Unfortunately, even though the potential is clearly here, Firefox does very little to actively protect my privacy. All the killer privacy features are pushed out to extensions. In 2015 there is no excuse for not shipping Adblock as a built-in component. I would really love to see filters being maintained and distributed within Mozilla - if nothing else, that would be a great way to engage the community.
Another extension which is "a must" for me, and badly suffers from integration issues, is Multifox. It lets me open several windows, each presenting a different identity to web servers. I believe it was designed to allow multiple simultaneous logins to services like Gmail but it has a nice side effect of being the most effective way of blocking trackers. They can get all the information about Youtube videos "I" watch, or what online banking "I" use, but they cannot easily connect these patches of information into a single consistent picture of "me". I bet such function will never make its way into Chrome or Safari, yet Mozilla chose to ignore the potential killer feature again.

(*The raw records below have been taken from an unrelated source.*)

Y 11.848 8.952 -1.537
O 9.504 8.529 -1.306
O 8.314 2.716 -1.215
O 3.611 3.372 -1.218
O 2.456 9.419 -1.193
O 9.876 0.451 -0.844
O 4.276 11.663 -0.655
O 1.776 5.599 -0.623
O 7.778 6.353 -0.588
O 0.825 2.095 -0.353
O 5.409 7.781 -0.38
O 6.587 10.207 -0.4
O 11.355 4.275 -0.347
Y 8.953 10.473 -0.163
Al 8.837 1.547 -0.009
Al 3.012 4.51 -0.003
Al 5.997 6.007 -0.001
Al 12.005 6.012 -0.007
Y 2.982 7.512 -0.023
Al 6.012 12.003 -0.006
La 11.968 11.967 -0.043

A periodic cell (Al19LaO48Y12), relaxed in HSE06:
80
Lattice="6.0052 6.0052 -6.0052 6.0052 6.0052 6.0052 6.0052 -6.0052 -6.0052" pbc="T T T"
O 11.656 0.823 -9.904
Al 10.494 0.034 -8.869
O 13.257 2.443 -8.612
O 9.314 1.224 -8.335
Al 11.999 2.99 -7.517
O 8.427 3.42 -7.187
O 7.776 -0.405 -6.618
O 6.829 -3.898 -6.363
O 11.402 1.77 -6.412
O 12.595 4.198 -6.37
Y 14.898 4.47 -6.078
Al 8.996 -1.51 -6.02
Al 6.006 0 -6.007
Y 8.974 1.504 -6.017
Al 9.149 4.488 -5.974
O 6.66 1.731 -5.652
O 10.204 -0.363 -5.423
O 13.743 6.361 -5.354
O 8.114 5.649 -5.183
O 8.449 -2.604 -4.762
O 14.409 2.641 -4.791
O 9.684 3.308 -4.784
Y 6.077 -2.887 -4.472
Al 5.973 2.862 -4.489
Y 12.003 2.969 -4.502
O 12.366 0.654 -4.276
O 6.37 -0.583 -4.2
O 11.607 5.396 -4.238
O 8.647 1.217 -3.61
O 15.433 4.825 -3.585
O 9.407 7.251 -3.565
O 7.187 3.584 -3.422
O 13.228 8.402 -3.367
O 4.784 2.328 -3.309
Y 10.476 -0.07 -3.12
Al 3.004 -3.002 -3.005
Y 4.501 0.009 -2.97
Al 7.517 0.013 -2.992
Al 3.004 3.003 -3.004
Al 9.009 3.003 -3.005
Al 10.502 5.992 -3.017
Y 13.516 5.996 -3.039
Y 7.543 6.077 -2.888
O 13.235 3.678 -2.699
O 4.791 -2.397 -2.643
O 10.831 2.421 -2.587
O 8.612 -1.245 -2.444
O 2.586 1.181 -2.423
O 9.371 4.789 -2.398
O 6.411 0.61 -1.771
O 11.648 6.588 -1.809
O 5.652 5.352 -1.733
Y 6.016 3.038 -1.507
Al 12.045 3.142 -1.52
Y 11.942 8.892 -1.538
O 8.335 2.698 -1.225
O 3.61 3.364 -1.218
O 9.57 8.611 -1.247
O 9.905 0.356 -0.824
O 4.276 -0.355 -0.656
O 7.814 6.369 -0.585
O 11.358 4.274 -0.357
La 0.004 0.002 -0.001
Al 6.006 0 -0.002
Al 8.87 1.518 -0.035
Y 9.044 4.502 0.008
Al 6.007 6.005 -0.001
Al 9.022 7.516 0.011
Y 3.118 1.534 0.07
O 5.422 1.808 0.361
O 6.616 4.236 0.403
O 11.189 9.902 0.354
O 10.242 6.41 0.609
O 9.591 2.586 1.179
Al 6.02 3.015 1.508
O 8.703 4.782 2.326
O 4.761 3.564 2.603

So, why many of such essential privacy features are still not part of Firefox? I used to think it was because of Google founding but times have changed and Mozilla still does very little on that front (no, DNT really doesn't count).
I can't speak for everybody, but I use it when I want to surf porn, but don't want to have to log out of everything before, and clear my cache after. They might as well just call it "Pornsurfin' mode" To really one-up their feature-set, they could change the default search to Bing.
I'm a. Old fuddee dudie. Even though I have Chrome and other browsers, I always return to Firefox. With it I am more confident of my browsing privacy than with any other browser. Eventually, when your deepest secrets are on the web, will you say "I didn't know Chrome did that or the other browser leaked my info. Sure Ff is a little slower, but I believe my browsing history belongs to me and me one. Bye bye Chrome, Chromium and all the leaky rest.